Fundamental, a new Artificial Intelligence lab focused on structured enterprise data, has emerged from stealth with a foundation model called Nexus designed to draw insights from the huge quantities of structured data produced by large organizations. The company positions Nexus as a way to bridge older predictive Artificial Intelligence systems with contemporary techniques, aiming to modernize how enterprises analyze massive datasets such as tables and spreadsheets. CEO Jeremy Fraenkel argues that while large language models have been effective with unstructured content like text, audio, video, and code, they perform poorly on structured formats, leaving a major gap in current Artificial Intelligence tooling.
The startup is launching with significant backing from venture investors and strategic partners. The company is emerging from stealth with 255 million in funding at a 1.2 billion valuation, with the bulk of it coming from a recent 225 million Series A round led by Oak HC/FT, Valor Equity Partners, Battery Ventures, and Salesforce Ventures, alongside participation from Hetz Ventures and angel investors including Perplexity CEO Aravind Srinivas, Brex co-founder Henrique Dubugras, and Datadog CEO Olivier Pomel. Fundamental describes Nexus as a large tabular model rather than a large language model, emphasizing that it is deterministic and does not rely on the transformer architecture that defines most contemporary Artificial Intelligence systems, even though it still follows a foundation model lifecycle of pre-training and fine-tuning.
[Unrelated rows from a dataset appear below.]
Relaxed structures: Ta3Ti2VC6

In Ta3Ti2VC6, one Ta atom in 6 (site 2 of 2) was replaced by Mo, Sn or Hf. All runs used one cell of 24 atoms, in which the atoms and the lattice relaxed.

Ta3Ti2VC6 (P-1), relaxed in r2SCAN:
{"group": "P-1", "cell": {"a": 3.1, "b": 5.341, "c": 8.173, "alpha": 71.12, "beta": 79.11, "gamma": 89.99}, "sites": [["C", "2i", 0.083, 0.91, 0.8339], ["C", "2i", 0.2498, 0.7514, 0.5006], ["C", "2i", 0.4187, 0.5782, 0.1623], ["Ta", "1d", 0.5, 0, 0], ["Ta", "2i", 0.1653, 0.3322, 0.6698], ["Ti", "2i", 0.3345, 0.1687, 0.3304], ["V", "1c", 0, 0.5, 0]]}

Ta3Ti2VC6 (P-1), relaxed in PBEsol:
{"group": "P-1", "cell": {"a": 3.08, "b": 5.305, "c": 8.124, "alpha": 71.14, "beta": 79.11, "gamma": 89.98}, "sites": [["C", "2i", 0.083, 0.9084, 0.8339], ["C", "2i", 0.2497, 0.7526, 0.5008], ["C", "2i", 0.419, 0.5771, 0.1617], ["Ta", "1d", 0.5, 0, 0], ["Ta", "2i", 0.1653, 0.3322, 0.6697], ["Ti", "2i", 0.3343, 0.1683, 0.331], ["V", "1c", 0, 0.5, 0]]}

Ta3Ti2VC6 (P-1), relaxed in HSE06:
{"group": "P-1", "cell": {"a": 3.086, "b": 5.316, "c": 8.129, "alpha": 71.14, "beta": 79.1, "gamma": 89.99}, "sites": [["C", "2i", 0.0832, 0.9087, 0.8336], ["C", "2i", 0.2496, 0.7525, 0.5009], ["C", "2i", 0.419, 0.5768, 0.1617], ["Ta", "1d", 0.5, 0, 0], ["Ta", "2i", 0.1651, 0.3318, 0.6706], ["Ti", "2i", 0.3346, 0.169, 0.3301], ["V", "1c", 0, 0.5, 0]]}

Ta3Ti2VC6 (P-1), relaxed in HSEsol:
{"group": "P-1", "cell": {"a": 3.069, "b": 5.286, "c": 8.085, "alpha": 71.15, "beta": 79.1, "gamma": 89.99}, "sites": [["C", "2i", 0.0832, 0.908, 0.8336], ["C", "2i", 0.2496, 0.7528, 0.5009], ["C", "2i", 0.4192, 0.5764, 0.1614], ["Ta", "1d", 0.5, 0, 0], ["Ta", "2i", 0.1651, 0.3318, 0.6706], ["Ti", "2i", 0.3345, 0.1689, 0.3303], ["V", "1c", 0, 0.5, 0]]}

Mo substituting for Ta (site 2 of 2) in Ta3Ti2VC6 (P-1), 1 in 6, relaxed in r2SCAN:
24
Lattice="-1.7745 3.0929 5.0363 1.7761 3.094 -5.0364 -7.9939 -1.5487 -0.0017" pbc="T T T"
C 0.289 3.092 -4.575
Ta -4.183 1.552 -3.371
C -5.679 3.092 -2.913
V 0.888 3.094 -2.518
C -0.538 1.547 -2.125
Ta -2.034 3.087 -1.667
C -3.553 1.546 -1.252
C -3.558 4.639 -1.256
Ti -5.072 0.001 -0.853
Ti -5.06 3.093 -0.852
C -6.506 1.547 -0.463
Mo 0 1.547 0
Ta 0.001 4.64 0
C -1.486 3.095 0.46
Ti -2.921 1.544 0.851
Ti -2.932 4.639 0.85
C -4.44 -0.001 1.25
C -4.434 3.093 1.254
Ta -5.959 1.541 1.665
C -7.449 3.092 2.122
V -0.887 3.093 2.518
C -2.318 1.546 2.913
Ta -3.809 3.097 3.37
C -8.282 1.543 4.574

Mo substituting for Ta (site 2 of 2) in Ta3Ti2VC6 (P-1), 1 in 6, relaxed in PBEsol:
24
Lattice="-1.7608 3.0727 5.0005 1.7625 3.0729 -5.0001 -7.9472 -1.5386 -0.007" pbc="T T T"
C 0.287 3.076 -4.536
Ta -4.156 1.54 -3.348
C -5.656 3.071 -2.897
V 0.882 3.073 -2.5
C -0.528 1.536 -2.11
Ta -2.028 3.068 -1.659
C -3.54 1.536 -1.24
C -3.542 4.608 -1.242
Ti -5.034 0 -0.847
Ti -5.027 3.072 -0.848
C -6.47 1.532 -0.47
Mo 0 1.536 0
Ta 0.001 4.609 0
C -1.475 3.069 0.463
Ti -2.912 1.534 0.841
Ti -2.917 4.608 0.841
C -4.407 -0.002 1.233
C -4.402 3.072 1.236
Ta -5.919 1.532 1.651
C -7.412 3.071 2.109
V -0.88 3.073 2.5
C -2.295 1.536 2.885
Ta -3.788 3.075 3.343
C -8.232 1.538 4.531

Mo substituting for Ta (site 2 of 2) in Ta3Ti2VC6 (P-1), 1 in 6, relaxed in HSE06:
24
Lattice="-1.7673 3.0792 5.0148 1.7684 3.0803 -5.0151 -7.9414 -1.5413 0.0051" pbc="T T T"
C 0.286 3.078 -4.546
Ta -4.164 1.547 -3.356
C -5.649 3.079 -2.89
V 0.884 3.08 -2.508
C -0.524 1.54 -2.121
Ta -2.008 3.071 -1.655
C -3.532 1.54 -1.238
C -3.537 4.618 -1.242
Ti -5.049 0.001 -0.847
Ti -5.03 3.08 -0.844
C -6.459 1.541 -0.464
Mo 0 1.54 0
Ta 0.001 4.62 0
C -1.481 3.081 0.468
Ti -2.909 4.618 0.849
Ti -2.892 1.538 0.852
C -4.409 -0.001 1.243
C -4.403 3.08 1.246
Ta -5.932 1.532 1.659
C -7.409 3.078 2.125
V -0.883 3.079 2.507
C -2.299 1.539 2.895
Ta -3.777 3.085 3.361
C -8.227 1.536 4.552

Mo substituting for Ta (site 2 of 2) in Ta3Ti2VC6 (P-1), 1 in 6, relaxed in HSEsol:
24
Lattice="-1.7571 3.0619 4.9863 1.7583 3.0632 -4.9867 -7.8995 -1.5329 0.0037" pbc="T T T"
C 0.284 3.062 -4.518
Ta -4.141 1.538 -3.337
C -5.622 3.061 -2.874
V 0.879 3.063 -2.493
C -0.518 1.532 -2.109
Ta -1.999 3.055 -1.646
C -3.516 1.531 -1.23
C -3.52 4.592 -1.233
Ti -5.018 0.001 -0.842
Ti -5.003 3.062 -0.841
C -6.425 1.531 -0.465
Mo 0 1.531 0
Ta 0.001 4.594 0
C -1.473 3.063 0.468
Ti -2.881 1.529 0.846
Ti -2.894 4.592 0.844
C -4.383 -0.002 1.234
C -4.377 3.063 1.237
Ta -5.899 1.524 1.649
C -7.373 3.061 2.114
V -0.878 3.062 2.493
C -2.283 1.531 2.876
Ta -3.756 3.067 3.341
C -8.183 1.529 4.522

Sn substituting for Ta (site 2 of 2) in Ta3Ti2VC6 (P-1), 1 in 6, relaxed in r2SCAN:
24
Lattice="-1.7837 3.1141 5.0727 1.7854 3.1122 -5.0709 -8.059 -1.5588 -0.0105" pbc="T T T"
C 0.27 3.083 -4.612
Ta -4.201 1.551 -3.382
C -5.708 3.111 -2.904
V 0.893 3.113 -2.535
C -0.564 1.555 -2.177
Ta -2.072 3.116 -1.699
C -3.586 1.556 -1.263
C -3.591 4.668 -1.263
Ti -5.077 0.001 -0.864
Ti -5.041 3.11 -0.846
C -6.542 1.584 -0.469
C -6.542 4.64 -0.466
Sn 0 1.557 0
Ta 0.001 4.67 0.001
C -1.514 3.14 0.458
Ti -3.016 4.671 0.838
Ti -2.981 1.554 0.854
C -4.473 -0.001 1.254
C -4.465 3.113 1.255
Ta -5.971 1.563 1.695
C -7.508 3.112 2.133
V -0.891 3.114 2.537
C -2.334 1.556 2.93
Ta -3.871 3.106 3.368

Sn substituting for Ta (site 2 of 2) in Ta3Ti2VC6 (P-1), 1 in 6, relaxed in PBEsol:
24
Lattice="-1.7723 3.096 5.0406 1.7743 3.0939 -5.0386 -8.0084 -1.5501 -0.0105" pbc="T T T"
C 0.263 3.062 -4.573
Ta -4.173 1.541 -3.36
C -5.679 3.093 -2.878
V 0.888 3.094 -2.519
C -0.554 1.546 -2.171
Ta -2.06 3.098 -1.688
C -3.565 1.546 -1.249
C -3.572 4.641 -1.249
Ti -5.042 0 -0.857
Ti -5.006 3.091 -0.838
C -6.496 1.576 -0.475
C -6.495 4.611 -0.472
Sn 0 1.547 0
Ta 0.001 4.642 0.001
C -1.51 3.124 0.465
Ti -2.966 1.545 0.848
Ti -2.999 4.643 0.831
C -4.443 -0.001 1.24
C -4.434 3.094 1.241
Ta -5.932 1.554 1.685
C -7.466 3.094 2.125
V -0.886 3.095 2.521
C -2.313 1.547 2.906
Ta -3.848 3.087 3.347

Sn substituting for Ta (site 2 of 2) in Ta3Ti2VC6 (P-1), 1 in 6, relaxed in HSE06:
24
Lattice="-1.7746 3.0975 5.047 1.7763 3.0943 -5.0444 -8.0199 -1.5502 -0.0113" pbc="T T T"
C 0.265 3.067 -4.579
Ta -4.186 1.543 -3.368
C -5.692 3.094 -2.882
V 0.889 3.095 -2.522
C -0.551 1.546 -2.173
Ta -2.056 3.097 -1.686
C -3.575 1.547 -1.251
C -3.58 4.641 -1.249
Ti -5.054 0.001 -0.863
Ti -5.011 3.093 -0.841
C -6.508 1.573 -0.475
Sn 0 1.548 0.001
Ta 0.001 4.644 0.002
C -1.509 3.12 0.464
Ti -3.006 4.645 0.833
Ti -2.965 1.545 0.853
C -4.444 -0.002 1.241
C -4.438 3.096 1.242
Ta -5.943 1.555 1.684
C -7.479 3.095 2.128
V -0.887 3.097 2.524
C -2.315 1.548 2.909
Ta -3.85 3.089 3.352
C -8.285 1.523 4.573

Sn substituting for Ta (site 2 of 2) in Ta3Ti2VC6 (P-1), 1 in 6, relaxed in HSEsol:
24
Lattice="-1.7649 3.0804 5.0183 1.7667 3.0773 -5.0158 -7.975 -1.5418 -0.0108" pbc="T T T"
C 0.263 3.05 -4.549
Ta -4.163 1.534 -3.348
C -5.663 3.077 -2.863
V 0.884 3.078 -2.507
C -0.544 1.538 -2.162
Ta -2.045 3.08 -1.677
C -3.556 1.539 -1.242
C -3.561 4.616 -1.24
Ti -5.024 0 -0.856
Ti -4.983 3.076 -0.835
C -6.471 1.564 -0.476
Sn 0 1.539 0.001
Ta 0.001 4.618 0.002
C -1.502 3.103 0.465
Ti -2.95 1.537 0.847
Ti -2.99 4.619 0.828
C -4.418 -0.002 1.232
C -4.412 3.079 1.233
Ta -5.91 1.546 1.675
C -7.44 3.078 2.118
V -0.882 3.08 2.51
C -2.299 1.54 2.89
Ta -3.829 3.072 3.333
C -8.237 1.514 4.543

Hf substituting for Ta (site 2 of 2) in Ta3Ti2VC6 (P-1), 1 in 6, relaxed in r2SCAN:
24
Lattice="-1.7745 3.1105 5.0529 1.7752 3.1106 -5.0528 -8.0483 -1.5562 -0.0217" pbc="T T T"
C 0.258 3.088 -4.601
Ta -4.207 1.554 -3.387
C -5.701 3.11 -2.912
V 0.888 3.111 -2.526
C -0.572 1.555 -2.162
Ta -2.065 3.111 -1.687
C -3.585 1.553 -1.268
C -3.586 4.667 -1.269
Ti -5.084 0 -0.868
Ti -5.07 3.11 -0.86
C -6.531 1.577 -0.473
C -6.53 4.642 -0.473
Hf 0 1.555 0
Ta 0.001 4.666 0
C -1.517 3.133 0.452
Ti -2.964 1.554 0.846
Ti -2.977 4.665 0.838
C -4.463 0.001 1.246
C -4.461 3.109 1.247
Ta -5.978 1.555 1.666
C -7.488 3.11 2.114
V -0.887 3.111 2.527
C -2.335 1.555 2.917
Ta -3.845 3.11 3.365

Hf substituting for Ta (site 2 of 2) in Ta3Ti2VC6 (P-1), 1 in 6, relaxed in PBEsol:
24
Lattice="-1.7624 3.0905 5.0196 1.7631 3.0898 -5.019 -7.9969 -1.5459 -0.0229" pbc="T T T"
C 0.254 3.068 -4.562
Ta -4.18 1.543 -3.365
C -5.673 3.09 -2.889
V 0.882 3.09 -2.509
C -0.56 1.545 -2.152
Ta -2.053 3.091 -1.676
C -3.567 1.543 -1.254
C -3.567 4.636 -1.255
Ti -5.049 0 -0.861
Ti -5.034 3.09 -0.853
C -6.487 1.566 -0.479
Hf 0 1.545 0
Ta 0 4.635 0
C -1.509 3.111 0.457
Ti -2.947 1.544 0.839
Ti -2.962 4.635 0.831
C -4.43 0.001 1.231
C -4.428 3.089 1.233
Ta -5.939 1.545 1.654
C -7.446 3.089 2.104
V -0.881 3.09 2.51
C -2.312 1.545 2.893
Ta -3.82 3.09 3.343
C -8.25 1.523 4.54

Hf substituting for Ta (site 2 of 2) in Ta3Ti2VC6 (P-1), 1 in 6, relaxed in HSE06:
24
Lattice="-1.7657 3.0966 5.0291 1.7666 3.0974 -5.0292 -8.008 -1.5497 -0.0212" pbc="T T T"
C 0.252 3.074 -4.572
Ta -4.191 1.547 -3.372
C -5.68 3.097 -2.891
V 0.884 3.097 -2.515
C -0.561 1.548 -2.16
Ta -2.05 3.098 -1.678
C -3.571 1.546 -1.256
C -3.572 4.646 -1.258
Ti -5.06 0.001 -0.864
Ti -5.045 3.097 -0.856
C -6.493 1.571 -0.478
C -6.492 4.622 -0.478
Hf 0 1.549 0
Ta 0.001 4.646 0
C -1.514 3.12 0.457
Ti -2.947 1.547 0.842
Ti -2.961 4.645 0.834
C -4.436 0.001 1.235
C -4.435 3.095 1.236
Ta -5.952 1.548 1.657
C -7.458 3.096 2.111
V -0.883 3.097 2.514
C -2.315 1.548 2.897
Ta -3.821 3.096 3.351

Hf substituting for Ta (site 2 of 2) in Ta3Ti2VC6 (P-1), 1 in 6, relaxed in HSEsol:
24
Lattice="-1.7557 3.0792 5.0007 1.7566 3.0799 -5.0008 -7.9631 -1.5409 -0.0213" pbc="T T T"
C 0.25 3.057 -4.543
Ta -4.167 1.538 -3.353
C -5.652 3.079 -2.873
V 0.879 3.08 -2.5
C -0.554 1.539 -2.149
Ta -2.039 3.08 -1.669
C -3.552 1.538 -1.247
C -3.553 4.62 -1.248
Ti -5.031 0.001 -0.858
Ti -5.016 3.079 -0.85
C -6.456 1.561 -0.479
Hf 0 1.54 0
Ta 0.001 4.619 0
C -1.506 3.101 0.458
Ti -2.931 1.538 0.837
Ti -2.946 4.619 0.829
C -4.41 0.001 1.226
C -4.409 3.078 1.227
Ta -5.919 1.539 1.648
C -7.419 3.078 2.101
V -0.878 3.079 2.5
C -2.299 1.539 2.878
Ta -3.8 3.078 3.332
C -8.212 1.516 4.522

By moving away from transformer-based designs, Fundamental is targeting scenarios where context window limits make it difficult for existing models to reason over extremely large datasets, such as a spreadsheet with billions of rows that are common in large enterprises. Fraenkel contends that using Nexus, enterprises can centralize many predictive and analytical workloads into a single model that can support a wide range of use cases and deliver better performance than legacy algorithms that often require an army of data scientists. That promise has already translated into commercial traction, including seven-figure contracts with Fortune 100 customers and a strategic partnership with AWS that will let customers deploy Nexus directly from existing AWS instances, positioning Fundamental as an infrastructure-level player for enterprise structured data analysis.